All this suggests that Mangione may prove to be a figure out of a Dostoyevsky novel — Raskolnikov with a silver spoon. It’s a familiar type. Ilich Ramírez Sánchez, better known as Carlos the Jackal, was a lawyer’s son whose mother moved him to London before he went on to become an international terrorist. Osama bin Laden came from immense wealth. Angry rich kids jacked up on radical, nihilistic philosophies can cause a lot of harm, not least to the working-class folks whose interests they pretend to champion.

As for the suggestion that Thompson’s murder should be an occasion to discuss America’s supposed rage at private health insurers, it’s worth pointing out that a 2023 survey from the nonpartisan health policy research institute KFF found that 81 percent of insured adults gave their health insurance plans a rating of “excellent” or “good.” Even a majority of those who said their health was “fair” or “poor” still broadly liked their health insurance. No industry is perfect — nor is any health care model — and insurance companies make terrible calls all the time in the interest of cost savings. But the idea that those companies represent a unique evil in American life is divorced from the experience of most of their customers.

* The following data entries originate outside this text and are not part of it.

At the PBEsol level, ordered Sn0.25Ge0.25Si0.5O2 (Imm2) (-1% biaxial strain in the (001) plane) shows a harmonic average of the effective mass of holes over crystal directions of 1.277 m_0, a strain energy Es of 2.574 meV/atom and an average of the two in-plane principal stresses (tension taken as positive) of -4.051 GPa.

At the LAK level, Al2B3N5 (Cm) (-4.5% biaxial strain in the (001) plane) shows a calculated smallest valence-to-conduction band gap at the same k-point of 3.567 eV.

At the r²SCAN level, Na2CdSnTe4 (I-42m) shows a calculated bandgap of 0.54 eV.

At the PBEsol level, In6P5As (Cm) (-2% uniaxial strain along [001]) shows a calculated bandgap of 0.37 eV.

At the PET-OMAD-S (machine-learned potential) level, Hf3Si3N8 (R-3m) shows a Hill-averaged shear modulus GH of 145.5 GPa, an aggregate Young's modulus Y (VRH) of 364.2 GPa, a C11 of 448.2 GPa, a C12 of 145.1 GPa, a C13 of 126.0 GPa and a C33 of 509.8 GPa.

At the AM05 level, orthorhombic tridymite (SiO2) (C2221) shows a calculated bandgap of 5.83 eV. Experimentally, SiO2 (phase not stated) has a band gap of 9.0 eV (indirect).

According to r²SCAN, K2TlFeF6 (Fm-3m) has a max. atomic spin moment ms of 4.270 Bohr magnetons.

According to PBEsol, Ti2RuAl (P4/mmm) has a formation enthalpy of -0.48 eV per atom.

At the PET-MAD-S 1.6 (machine-learned potential) level, zincite (ZnO) (+1.5% biaxial strain in the (0001) plane) shows a lowest ω_opt(Γ) (< 0 if imaginary) of 95.67 cm-1.

According to PBEsol, LaYSc2O6 (I-42m) (+1.5% biaxial strain in the (110) plane) (remark: doubtful) has a harmonic average of the effective mass of holes over crystal directions of 0.958 m_0.

At the PBE level, TiW3 (P2/m) (-1.5% uniaxial strain along [001]) shows an atomic volume of 15.9 Å³ per atom.

At the PET-OMat-S (machine-learned potential) level, Co3Cu3Sb2 (P4mm) shows a bulk modulus of 124 GPa.

At the PET-OMAD-S (machine-learned potential) level, ordered Au3Sn0.5Ge0.5 (Pmm2) shows a lowest ω_opt(Γ) (< 0 if imaginary) of 39.93 cm-1.

At the MACE-MPA-0 (machine-learned potential) level, CsLiNiF6 (F-43m) (remark: without LO-TO splitting) shows an ω_max(Γ) of 534 cm-1.

At the PBE+D3(BJ) level, ordered VS1.5Se0.5 (P3m1) (on the lattice of Hf2S3Se) shows a mean nearest-neighbour (NN) spacing of 2.482 angstrom and a mean V-site bond distance (CN = 6) of 2.496 angstrom.

At the HSE06 level, Ba2FeTaO6 (Fm-3m) shows a max. atomic spin moment ms of 4.230 Bohr magnetons.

[r2SCAN] CuInSn [F-43m]: volume per atom = 21.3 Å³ per atom
[GW (G0W0 from HSE06)] HfTiS3Se [Cm]: computed Eg (direct) = 1.209 eV
[r2SCAN] Cr3B4 [Immm, #71], at 8 GPa: length of lattice vector a = 2.874 Å, lattice parameter b = 2.906 Å, unit-cell parameter c = 12.89 Å, calculated density = 6.147 g/cm3, average nearest-neighbor distance = 1.905 Å, min. B–1NN distance = 1.711 Å; vs measured: Cr3B4 (Immm): a = 2.949, b = 2.992 Å (powder, X-ray diffraction, on the paper's own axes); Cr3B4 (Immm) at ambient pressure: density 5.76 g/cm³ (theoretical density)
[PBEsol+DMFT] Fe5RhPt2 [P3m1, #156]: highest long-lived on-site d-electron moment in the paramagnetic (PM) phase = 2.452 μ_B, instantaneous d-shell moment (maximum over sites) = 2.742 μ_B
[GW (G0W0 from r²SCAN)] Ca2Cu2Cr2TeS5 [Pm]: computed E_gap = 1.28 eV
[optB88-vdW] Sc2TaNbO8 [P2] (remark: doubtful: it includes the strain energy of another functional's geometry): ΔHf = -3.42 eV/atom
[rev-vdW-DF2] ordered Cd2Ge0.5Si0.5O4 [P2/m, #10], +0.8% biaxial strain in the (010) plane: computed E_gap = 0.52 eV
[rVV10] BiSb5S2Te7 [Cm, #8]: volume per atom = 32.5 Å³ per atom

Crystal; Space group; System; measured; Method; Remark; Ionization potential (IP) [eV]
hexagonal BaBr2; P-62m; (10-10) surface, 14.6 Å film; -; DFT (PBEsol); -; 6.49
HfSn₂PtSe₈; Cm; nanosheet, layer number N = 1; -; r2SCAN+D3(BJ); -; 5.97
SrSiAs₂; I4̄2d; (110) slab, 12.6 Å thick; -; DFT-LDA; -; 4.30
Mg5SSe4; Immm; (010) surface, 5.4 Å film; -; DFT (PBEsol); -; 5.49
Sr₂P; R3̄m; (112̄0) slab, 8.8 Å thick; -; r2SCAN meta-GGA; -; 2.45
palladium phosphide sulfide; Pbcn; nanosheet, layer count 2; -; r2SCAN+rVV10; -; 5.89
Mg₂CdZnSe₄; Cm; (010) slab, 10.4 Å thick; -; r2SCAN meta-GGA; -; 6.26
In₆Ga₂TeSe₇; Cm; nanosheet, layer number N = 1; -; HSE06+D3; doubtful; 6.26
NaGeP; P6₃mc; (112̄0) slab, 9.0 Å thick; -; DFT (PBEsol); -; 3.73
YCuSTe; P2₁/c; (010) slab, 11.0 Å thick; -; DFT (PBEsol); -; 5.16
silicon(IV) oxide; P2₁/c; (001) slab, 4.1 Å thick; SiO2 (amorphous): ionisation energy = 9.4 eV; AM05; -; 8.29
VTaO₄; P2₁/c; (001) slab, 10.0 Å thick; -; r2SCAN meta-GGA; -; 4.87
CoTeMoO₆; P2₁2₁2; nanosheet, layer count 2; -; r2SCAN+rVV10; not the ground state; 6.50
Hf₅S₅Se₃Te₂; Cm; nanosheet, layer number N = 1; -; HSE06+D3; -; 5.39
In4Se3S; -; Ga substituting for In (site 1 of 4) in a sheet, 12.5% Ga; -; DFT (PBEsol); -; 6.08
PbCO₂Cl; C2/m; (110) slab, 12.4 Å thick; -; HSE06 hybrid DFT; -; 7.45
BiSb₃S₃Te₃; Pm; nanosheet, layer number N = 1; -; revTPSS; doubtful; 5.24
Hf₂Zr₃Se₁₀; C2/m; nanosheet, layer count 2; -; TASK; -; 6.02
RbTl₂F₇; Cmmm; (100) slab, 6.9 Å thick; -; HSE06 hybrid DFT; -; 9.73
Ba₂Bi₂O₂Te₃; C2/m; (010) slab, 4.3 Å thick; -; r2SCAN meta-GGA; -; 4.94
tin monoarsenide; R3m; nanosheet, layer number N = 1; -; rMS-RPBEl; -; 5.32
cadmium monoxide; Pm3̄n; (111) slab, 7.2 Å thick; -; HSE06 hybrid DFT; -; 6.56
cubic CaZrF6; Fm-3m; (001) surface, 4.3 Å film; -; N12; -; 9.00
GaAl2AsSb2; I-4m2; (100) surface, 8.5 Å film; -; DFT (PBEsol); -; 4.78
crystal, symmetry, system, functional, remark, surface energy [J/m²]
Hg2S5Zn3, No. 44, "(100) face, 7.8 Å film", Stillinger-Weber (force field), -, 0.9
Co2NiPt6, No. 69, "(010) face, 5.6 Å film", r²SCAN, -, 1.7
Ag5Se4Sr, No. 71, "(100) face, 4.2 Å film", r²SCAN, -, 0.3
CGaHf2, No. 194, "(11-20) face, 8.1 Å film", PBEsol, -, 2.5
Al2AsB2P3, No. 156, "(11-20) face, 5.3 Å film", PBEsol+D3, doubtful: it includes the strain energy of another functional's geometry, 0.8
Nb4VGa3, I4/mcm, "(101) surface, 6.7 Å film", SevenNet-0 (machine-learned potential), -, 2.1
FeMgSc2, No. 123, "(110) face, 4.4 Å film", r2SCAN+rVV10, "doubtful: the cells may be in different spin or electronic states, so their differences needn't come from the stated change", 1.3
Rh3W, No. 194, "(10-10) face, 14.1 Å film", TM, doubtful: it includes the strain energy of another functional's geometry, 3.0
AuHfPt2, No. 123, "(110) face, 9.7 Å film", r2SCAN+SOC, -, 1.4
Ni2W, No. 191, "(10-10) face, 10.5 Å film", MACE-MPA-0 (machine-learned potential), -, 2.8
BiIrS, No. 29, "(100) face, 6.1 Å film", r2SCAN+rVV10+SOC, doubtful: it includes the strain energy of another functional's geometry, 1.1
HgS3TeZn3, No. 156, "(11-20) face, 8.0 Å film", r²SCAN, -, 0.2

Cr2O3 (R-3c), +1% biaxial strain in the (0001) plane, other dimensions held
functional: PET-OMat-S (machine-learned potential)
strain energy Es: 2.973 meV atom⁻¹
average in-plane stress (tensile positive): 4.542 GPa

cubic PtV6Si (Pm-3, No. 200), ε_biax = -2.25% in the (001) plane
functional: DFT (PBE)
remark: doubtful
strain energy Es: 17.67 meV atom⁻¹

O3-ScNaO2, ε_[0001] = +2.4%, uniaxial
functional: DFT (PBE)
strain energy Es: 3.187 meV atom⁻¹
uniaxial stress (+ tensile, − compressive): 3.766 GPa

trigonal Zr2HfN3 (P-3m1, No. 164), +2.25% [0001] uniaxial strain, lateral dimensions fixed
functional: CHGNet 0.3.0 (machine-learned potential)
strain energy Es: 5.187 meV atom⁻¹
uniaxial stress (+ tensile, − compressive): 6.070 GPa

monoclinic ordered Sb2Se0.5Te2.5 (C2/m, No. 12), ε_[100] = -1.5%, uniaxial
functional: PW91
strain energy Es: 0.434 meV atom⁻¹
uniaxial stress (+ tensile, − compressive): -0.410 GPa

orthorhombic Sn2Ag3Ni3 (Pmm2, No. 25), ε_[001] = -1.6%, uniaxial
functional: MACE-MPA-0 (machine-learned potential)
strain energy Es: 0.516 meV atom⁻¹
uniaxial stress (+ tensile, − compressive): -0.649 GPa

příbramite (CuSbSe2) (Pnma), -3% biaxial strain in the (010) plane
functional: DFT (PBE)
strain energy Es: 10.59 meV atom⁻¹
average in-plane stress (tensile positive): -2.331 GPa

2H-WSSe (P6_3mc, No. 186), [1-100], [11-20] shear strain component = +3%
functional: GFN1-xTB (tight binding)
strain energy Es: 4.141 meV atom⁻¹
σ_shear: 2.494 GPa

tetragonal Ga2CuAgSe4 (I-4, No. 82), ε_biax = +1% in the (001) plane
functional: PET-MAD-S 1.6 (machine-learned potential)
strain energy Es: 0.875 meV atom⁻¹
average in-plane stress (tensile positive): 0.602 GPa

GeSnS2Se2, atomically thin sheet, +2.4% uniaxial strain along the shortest lattice vector, other dimensions fixed
functional: PET-OMAD-S (machine-learned potential)
strain energy Es: 4.280 meV atom⁻¹
uniaxial stress (tension positive): 1.475 N/m

Nb4C3Si MAX phase, ε_[0001] = -3%, uniaxial
functional: SevenNet-0 (machine-learned potential)
strain energy Es: 6.653 meV atom⁻¹
uniaxial stress (+ tensile, − compressive): -5.823 GPa

zincblende germanium carbide (F-43m, No. 216), ε_[111] = +2.4%, uniaxial
functional: DFT (PBE)
strain energy Es: 8.572 meV atom⁻¹
uniaxial stress (+ tensile, − compressive): 9.242 GPa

Thompson’s life might have been cut brutally short, but it will remain a model for how a talented and determined man from humble roots can still rise to the top of corporate life without the benefit of rich parents and an Ivy League degree. As for the killer, John Fetterman had the choicest words: He’s “going to die in prison,” the peerless Pennsylvania senator told HuffPost. “Congratulations if you want to celebrate that.”